How can the leader of a country go missing? Odd as it may sound, that is exactly what happened in Australia on December 17, 1967. Holt went missing while swimming at Portsea Beach almost two years into his term as prime minister. His body has never been found. Investigators found nothing suspicious in his last movements. A routine domestic pattern had been followed and his behavior was normal. He was a strong swimmer but it was assumed that the turbulent conditions that day overcame him. Despite the ruling of accidental death, conspiracy theorists remain unsatisfied. Theories range from his being taken by spies and interrogated for political reasons, abducted by a Chinese submarine, or kidnapped by aliens to the good old-fashioned possibility that he ran off with his mistress. Regardless of what really happened to Holt, the colorful speculation has become somewhat of a national pastime.

Close Your Eyes by Michael Robotham

I was a bit late to the Michael Robotham party, but I have quickly made up for lost time. Though his books are not set in Australia, Robotham always guarantees a great read, and I particularly enjoyed Close Your Eyes, the most recent book in his Joe O’Loughlin series.  While trying to reconnect with his ex-wife, Joe investigates the murders of a mother and her teenage daughter in a Somerset farmhouse. Before long, it is clear that the case is linked to a spate of other murders in the area and that Joe and his old friend Vincent Ruitz may have signed up for a lot more than they realized. I love the way Robotham weaves the criminal investigations with Joe’s always interesting personal life and I can’t wait for the next one.

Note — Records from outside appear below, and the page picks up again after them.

{"formula": "CsNi(TeO4)2", "sg": "Cc", "xc": "ML-r2SCAN+U", "electron effective mass m* [mₑ]": 3.1}
{"formula": "Na16Cu4Ag4AsP7", "sg": "P1, no. 1", "xc": "ML-DFT-HSE06", "clamped-ion dielectric permittivity ε(∞)": 7.44}
{"formula": "CaBe2Ge2-type LaNi2As2", "case": "(110) facet", "xc": "ML-DFT-r2SCAN", "workfunction [eV]": 3.77}
{"formula": "Ba6AgAu2P", "sg": "R3, no. 146", "xc": "ML-DFT-r2SCAN", "ΔE_f [eV/atom]": -0.61}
Pa2W2O11 (P-1) by ML-DD-r2SCANH with spin-orbit coupling → estimated energy gap 4.49 eV
monoclinic ZnCa2SrTe4 (Cm) by ML-HSE06 → estimated energy gap 1.88 eV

- Ce(001) bonded to ζ-Fe2N-structured V₂C(111): ML-r2SCAN+rVV10 (remark: this method failed a lab check) work of separation 3.26 J/m2
- Co(0001) bonded to anti-CdI2-structured Ta₂C(0001): ML-r2SCAN+rVV10 (remark: this method failed a lab check) work of separation 5.37 J/m2
- Ba(110) bonded to rhombohedral MoB2-structured MoB₂(01−12): ML-r2SCAN+rVV10 (remark: this method failed a lab check) work of separation 2.27 J/m2
- Pt(001) bonded to Al-terminated γ-LiAlO2-structured LiAlO₂(101): ML-r2SCAN+rVV10 (remark: this method failed a lab check) work of separation 1.62 J/m2
- CuAu(101) bonded to Nb-terminated 211 MAX-structured Nb₂AlC(0001): ML-r2SCAN+rVV10 (remark: this method failed a lab check) work of separation 4.12 J/m2
- Cu3Au(111) on MoSi2(101) (molybdenum disilicide structure): ML-r2SCAN+rVV10 (remark: this method failed a lab check) work of separation 3.10 J/m2
- Ta(110) bonded to BN(0001) (layered boron nitride type): ML-r2SCAN+rVV10 (remark: this method failed a lab check) work of separation 0.43 J/m2
- Pb(111) bonded to molybdenum disilicide-structured WSi₂(001): ML-r2SCAN+rVV10 (remark: this method failed a lab check) work of separation 1.46 J/m2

Little Secrets by Anna Snoekstra

Fictional Australia town Colmstrom is the setting for Snoekstra’s new book, Little Secrets, and the oppressive heat mixes well with the liters of beer her protagonist, Rose Blakely, finds herself pouring the locals night after night. Rose is an aspiring journalist desperate for her big break. Despite the fact that the town is reeling from a recent tragedy—the death of a young boy in a suspicious fire—Rose’s article submissions have so far led to a depressing pile of rejection letters. But when small porcelain dolls dressed to look like little girls from the town start turning up on doorsteps, Rose is convinced she finally has her story. With echoes of Gillian Flynn’s dark quirk, Snoekstra paints a small town in the throes of paranoia and despair, pulls us into a twisty gritty mystery, and, in Rose, has created a gutsy, memorable character.